"Other than music wire [1/8"] what material and hardware is used to make " sheet metal" landing gears? I am seeing gear bolted to both sides of a fuse, but if its soft enough to bend to shape, do you heat treat / temper aluminum to keep that shape? And axles are RC type axles? Much appreciated"
A few comments: You can use aluminum or titanium sheet gear, depending on what the gear is going on, and what you are trying to do. I have used both. You asked about aluminum, so let's skip ti.
For aluminum, you want an alloy with pretty high temper, meaning it will take a lot of stress before yielding. 2024 alloy with a T4 temper is excellent as it is a bit easier to bend than T3. A 6061-T6 is good. 7075-T6 is the strongest, but now we are talking about a material that is (much) harder to get, and much harder to bend. I would avoid anything other than these for landing gear.
The K&S website states that their .090 and .125 sheet is 6061-T6. You shouldn't need .125 for a stunt gear unless you are trying to make it very narrow....in which case why not use 1085 steel (ie. music wire).
If you try heating the aluminum material with a torch or other source that is hot enough to make it easier to bend, know that you are not going to get back all of the strength properties when it returns to room temperature. Therefore this technique should be avoided. I don't see how an average guy working in his garage is going to precipitation harden and solution treat aluminum, so.... Some aluminum alloys are not heat treatable, so the strength is increased by work hardening. If you take the torch to it, the grain size grows, the matrix distortion relaxes and the strength goes away. I suppose to could try to get it back by hitting it with a hammer--but then you have a landing gear that looks exactly like you hit it with a hammer....
You have a tradeoff when keeping the weight constant between increasing the thickness of the gear which is far more effective per ounce at stiffening it up, or increasing the width of the gear leg which lets it flex more. This also affects how difficult it is to bend during fabrication (and bend unintentionally when the landing isn't so great.) If you have access to a bending brake, then all you need to know is what the setback adjustment for the brake should be to provide the required bend radius. Each alloy, temper and thickness has a minimum safe bend radius that avoids overstress and cracking. for your material of choice, google up a bend radius chart for the exact material you are using. If you are bending to minimums, be sure to clean up the edges of the leg before bending to reduce the chances of a rough edge initiating a crack. Polish it if you are going to polish the gear anyway for a final finish. Also, you can orient the blank so that the bend line is 90 degrees from the rolled direction of the sheet. You can tell the rolled direction most easily by looking at the ink mill marks. They run the length of the sheet. 2024 alloy uses blue ink, and 6061 alloy uses red ink.
Don't use a scriber on aluminum parts during layout except for cut lines. A scribe mark is also potentially a crack initiator. A fine point Sharpie works well, though.

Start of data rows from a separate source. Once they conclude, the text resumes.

Relaxed structures: WO2F2

Sheets with different numbers of (001) layers were taken from layered WO2F2, stacked as in the bulk. Indices refer to the conventional cell of the ordered crystal (Cmcm). Each sheet stands free in vacuum, and its atoms and in-plane lattice relaxed.

WO2F2 (Cmcm), relaxed in rev-vdW-DF2 (VASP):
{"group": "Cmcm", "cell": {"a": 5.472, "b": 5.496, "c": 8.618}, "sites": [["F", "8f", 0, 0.2471, 0.0355], ["O", "8g", 0.249, 0.4807, 0.75], ["W", "4c", 0, 0.3102, 0.25]]}

A sheet of WO2F2 (Cmcm), 1 layer, relaxed in rev-vdW-DF2 (VASP):
5
Lattice="3.8712 0.0051 0 -0.0118 3.8712 0 0 0 16.6967" pbc="T T F"
F 0.944 2.92 6.505
O 1.051 0.895 8.348
W 1.19 2.674 8.348
O 2.969 2.822 8.348
F 0.944 2.92 10.192

A sheet of WO2F2 (Cmcm), 2 layers, relaxed in rev-vdW-DF2 (VASP):
10
Lattice="3.8734 0.0027 0 -0.0142 3.8734 0 0 0 21.0055" pbc="T T F"
F 0.949 2.915 6.46
O 1.052 0.891 8.304
W 1.195 2.67 8.303
O 2.972 2.82 8.304
F 0.95 2.914 10.153
F 2.909 0.962 10.853
O 0.887 1.056 12.702
W 2.664 1.206 12.702
O 2.807 2.985 12.702
F 2.911 0.961 14.545

A sheet of WO2F2 (Cmcm), 3 layers, relaxed in rev-vdW-DF2 (VASP):
15
Lattice="3.8742 0.002 0 -0.0149 3.8742 0 0 0 25.3143" pbc="T T F"
F 0.946 2.918 6.429
O 1.05 0.894 8.272
W 1.192 2.672 8.271
O 2.97 2.823 8.272
F 0.947 2.916 10.121
F 2.909 0.963 10.808
O 0.888 1.053 12.657
W 2.665 1.206 12.657
O 2.81 2.983 12.657
F 2.909 0.963 14.506
F 0.947 2.916 15.193
O 1.05 0.894 17.042
W 1.192 2.672 17.043
O 2.97 2.823 17.042
F 0.946 2.918 18.885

The bending moment on the gear leg increases the further you go from the wheel. So the gear should be wider at the fuse top to handle the increasing stress. A few formulas would give you the taper that would result in constant stress in the leg.
The R/C axles work, but those that I have seen are heavier than you really need. Even for a pretty big plane, you can use a 4-40 socket head cap screw with a solid shank. Just sandwich the gear with a nut on each side. Loctite is strongly recommended, else use an elastic stop nut.